I’ve made that drive COUNTLESS times, but never with two children. You’re a super hero!
My memories include sleeping on the pile of suitcases that were on the seat between me and my brother, and waking up just often enough to turn my walkman up a little louder…..
The alphabet game is money for a road trip.
It is even more fun driving from Nova Scotia to London ON with three kids in the car.
Awesome piece! I love: “Mom, are we in Vagina yet?” & “Dad, will it be dark in Vagina?” Outstanding! 😉
We played a lot of Car Bingo. But first we had to make our own boards. We swapped boards after we created each square so everyone had a chance to try to stump another player. That took a long time because the roads were always bumpy and it made our lines and pictures all crooked. Once finished, it was time to play. My brother and I always argued about how it wasn’t fair to have to find certain objects. Finding cows and cars and bridges was easy, but finding a donkey or a hearse or a limousine seemed impossible. Then we would have to negotiate to see a the bus we just passed was close enough to a boat. Or my brother would ask if a “Q” on a license plate was close enough to the requisite “Z”. Somebody always ending up getting punched. Eventually, my mother drew an invisible line between the seats and told us to stop touching each other. We knew we needed to stop for real when our father threatened to pull over if we kept it up. He did it once on our way back from Toronto. And the thought of being stranded in a foreign country left me scarred for life.
Can you imagine? Being left alone in Ontario? 😉
We used to play alphabet games. Look for an A on a sign somewhere along the way. Then a B. We usually got slowed down with Q and Z. Sometimes we’d alter the game by finding the letter only on license plates. Or we’d play 20 Questions.
We did fine as long as it was just my older sister and me along with our parents, but anytime they took us and our little sister and brother, Katie bar the door!
We played similar games when our girls were younger. Far less torturous because the trip was only 70 miles. The worst game was Punch Buggy – when someone saw a VW Beatle (a punch bug), that person would punch the other person in the game. Sometimes, I swear, there was no punch bug. But there were plenty of “Ouch,” “Mom, she hit me. Make her cut it out.”
Yeah … those kinds of rides. I feel for you.
Oh, do I remember the road trip. Five children. Us.
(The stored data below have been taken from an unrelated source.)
O -3.297 -2.746 -5.409
O 1.439 -2.747 -5.444
O -5.488 -1.492 -5.424
O -0.736 -1.48 -5.424
O -10.233 -1.342 -5.421
O -7.854 0.115 -5.412
O -3.098 0.099 -5.412
O 1.654 0.108 -5.425
O 6.408 0.116 -5.415
O -10.446 1.41 -5.407
O -5.683 1.354 -5.373
O -0.919 1.369 -5.419
O 3.83 1.358 -5.411
O -7.881 2.631 -5.409
O -3.094 2.629 -5.39
O 1.648 2.621 -5.421
O -0.716 4.229 -5.411
O 3.965 4.206 -5.425
O -5.495 4.251 -5.392
O 6.143 5.098 -5.364
O -3.301 5.505 -5.423
O 1.459 5.504 -5.408
O 4.054 6.738 -5.417
O -0.721 6.762 -5.396
O 1.645 8.36 -5.413
O 6.181 8.749 -5.404
O 3.776 9.662 -5.401
Al 4.81 -8.249 -4.616
Al -2.377 -4.121 -4.582
Al -4.749 -0.031 -4.579
Al 0.006 -0.006 -4.572
Al 4.744 -0.018 -4.569
Al -9.515 0.052 -4.575
Al -2.361 4.14 -4.58
Al 2.345 4.106 -4.57
Al 4.698 8.282 -4.556
Al 2.401 -6.873 -4.491
Al 2.355 -4.078 -4.455
Al -4.744 -2.756 -4.089
Al -0.011 -2.741 -4.119
Al 4.765 -2.743 -4.121
Al -7.143 1.356 -4.085
Al -2.354 1.37 -4.082
Al 2.371 1.364 -4.079
Al 0.002 5.507 -4.081
Al 4.713 5.452 -4.078
O 0.825 -4.169 -3.402
O 3.137 -2.78 -3.396
O 3.129 -5.63 -3.325
O 0.719 -1.237 -3.282
O -6.216 -0.018 -3.251
O 3.312 0.002 -3.255
O -4.03 1.248 -3.288
O 0.721 1.276 -3.264
O -1.638 2.87 -3.259
O 0.918 4.127 -3.25
O -1.653 -2.858 -3.244
O -4.025 -1.265 -3.246
O -1.46 0.009 -3.241
O 3.101 2.854 -3.244
O 3.093 5.38 -3.244
Al 2.387 -1.427 -2.454
Al -2.37 -1.366 -2.41
Al 0.005 2.75 -2.408
Al 0.038 -0.003 -1.922

A periodic cell (Al76AuO114, charge +2, net moment 1 μB), relaxed in HSE06:
191
Lattice="4.7596 10.9917 -4.3321 7.1393 -9.6178 -4.3321 -11.8989 -1.374 -4.3321" pbc="T T T"
Al 0.007 -0.008 -11.07
Al 0 -2.754 -10.595
Al -2.343 1.387 -10.59
Al 2.355 1.434 -10.575
O -3.11 -5.385 -9.761
O -0.917 -4.124 -9.756
O -3.078 -2.869 -9.75
O 1.646 -2.869 -9.758
O -3.251 -0.005 -9.76
O -0.697 1.265 -9.754
O -3.087 2.864 -9.758
O -3.109 5.363 -9.75
O -0.696 -1.256 -9.747
O 4.033 -1.259 -9.748
O 1.523 0.005 -9.749
O 6.219 0.002 -9.743
O 4.031 1.267 -9.746
O 1.646 2.885 -9.738
O -0.918 4.133 -9.739
Al -4.762 -5.499 -8.905
Al 0.003 -5.471 -8.904
Al -2.336 -1.392 -8.901
Al 2.358 -1.422 -8.912
Al 7.199 -1.369 -8.914
Al -4.737 2.761 -8.901
Al 0 2.768 -8.903
Al 4.726 2.801 -8.918
Al -2.367 6.799 -8.926
Al 4.761 0.002 -8.535
Al -4.77 -8.234 -8.423
Al -2.377 -4.132 -8.423
Al 2.373 -4.14 -8.423
Al -4.621 0.049 -8.449
Al 0.009 0.017 -8.426
Al 9.544 0.004 -8.425
Al -2.373 4.115 -8.423
Al 2.365 4.147 -8.427
Al -4.795 8.183 -8.418
O -1.684 8.265 -7.69
O -3.81 -9.629 -7.572
O -6.402 -8.365 -7.579
O -4.028 -6.767 -7.584
O -6.212 -5.531 -7.593
O -1.452 -5.493 -7.587
O 3.296 -5.498 -7.568
O -4.005 -4.256 -7.575
O 0.729 -4.229 -7.578
O 5.483 -4.235 -7.595
O -6.265 -2.888 -7.584
O -1.634 -2.641 -7.596
O 3.092 -2.637 -7.609
O 7.85 -2.624 -7.59
O -3.797 -1.382 -7.593
O 0.946 -1.365 -7.6
O 10.443 -1.38 -7.581
Au -7.286 -1.116 -7.582
O -1.627 -0.105 -7.586
O 7.883 -0.128 -7.608
O 0.731 1.515 -7.617
O 10.263 1.485 -7.575
O -3.922 1.57 -7.614
O 8.075 2.737 -7.595
O -6.186 2.812 -7.565
O -1.433 2.774 -7.575
O 3.31 2.766 -7.613
O -4.012 4.042 -7.579
O 0.732 4.03 -7.571
O 5.489 3.98 -7.589
O -6.413 5.616 -7.586
O -1.65 5.643 -7.569
O 3.108 5.608 -7.579
O 0.922 6.876 -7.564
O -6.407 8.127 -7.568
O -1.666 -8.35 -7.547
O 0.717 -6.742 -7.544
O 5.591 -1.282 -7.472
O 3.227 -0.076 -7.487
O 5.462 1.362 -7.471
O -3.829 6.862 -7.55
O -5.957 0.254 -7.388
Al 2.336 1.437 -6.766
Al -7.131 -6.879 -6.743
Al 2.373 -6.862 -6.731
Al -2.391 -6.839 -6.738
Al -4.738 -2.753 -6.73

The Burns Girls.
I do not know why Dad tortured himself taking us on vacation. The arguments over who had to sit in front with Mom and Dad, who’s turn it was to sit by the window.
Peace (of sorts) came to our road trips in the form of a Volkswagen Van before the Flower Children of the seventies discovered them. A seat for everyone — if you counted the rumble seat where youngest sister, Sheri, had to sit — with her Tupperware up-chuck bowl.
I always chose a seat of the back bench seat because it was beyond The Long Arm of the Law (aka Dad when he’d “Had JUST about enough of us.”)
wow thats sounds fantastic..i too would try these ideas with my kid
*Snorting with giggles* This is so funny and apt and holy God, you lot are brave, doing this in a hatchback!
Our family adventures were never this epic, unless you count the time my dad threatened (during a three-hour traffic jam on the 401) to haul us both out of the car and spank us, if we didn’t behave.
We didn’t behave (My brother was on my side and I was touching him, according to him) and so my passive, mild-mannered father yanked us from the brown station wagon in front of all those people and soundly spanked our butts. (It was the 70’s…you could do that and not get arrested)
I am pretty sure that the cheering we heard wasn’t JUST from my mum in the front seat.
I’m still a little confused about the picnic game…
Geez! I can SYMPATHIZE with you on SO many levels. Wennipeg. Car trips. Eck. Oh, P.S. Stopping by from Twitter. You don’t know me. 😉 (red head)
I peed my pants just a little reading this. We haven’t graduated from I Spy yet. We even played it camping where everytime it was “I spy something green.”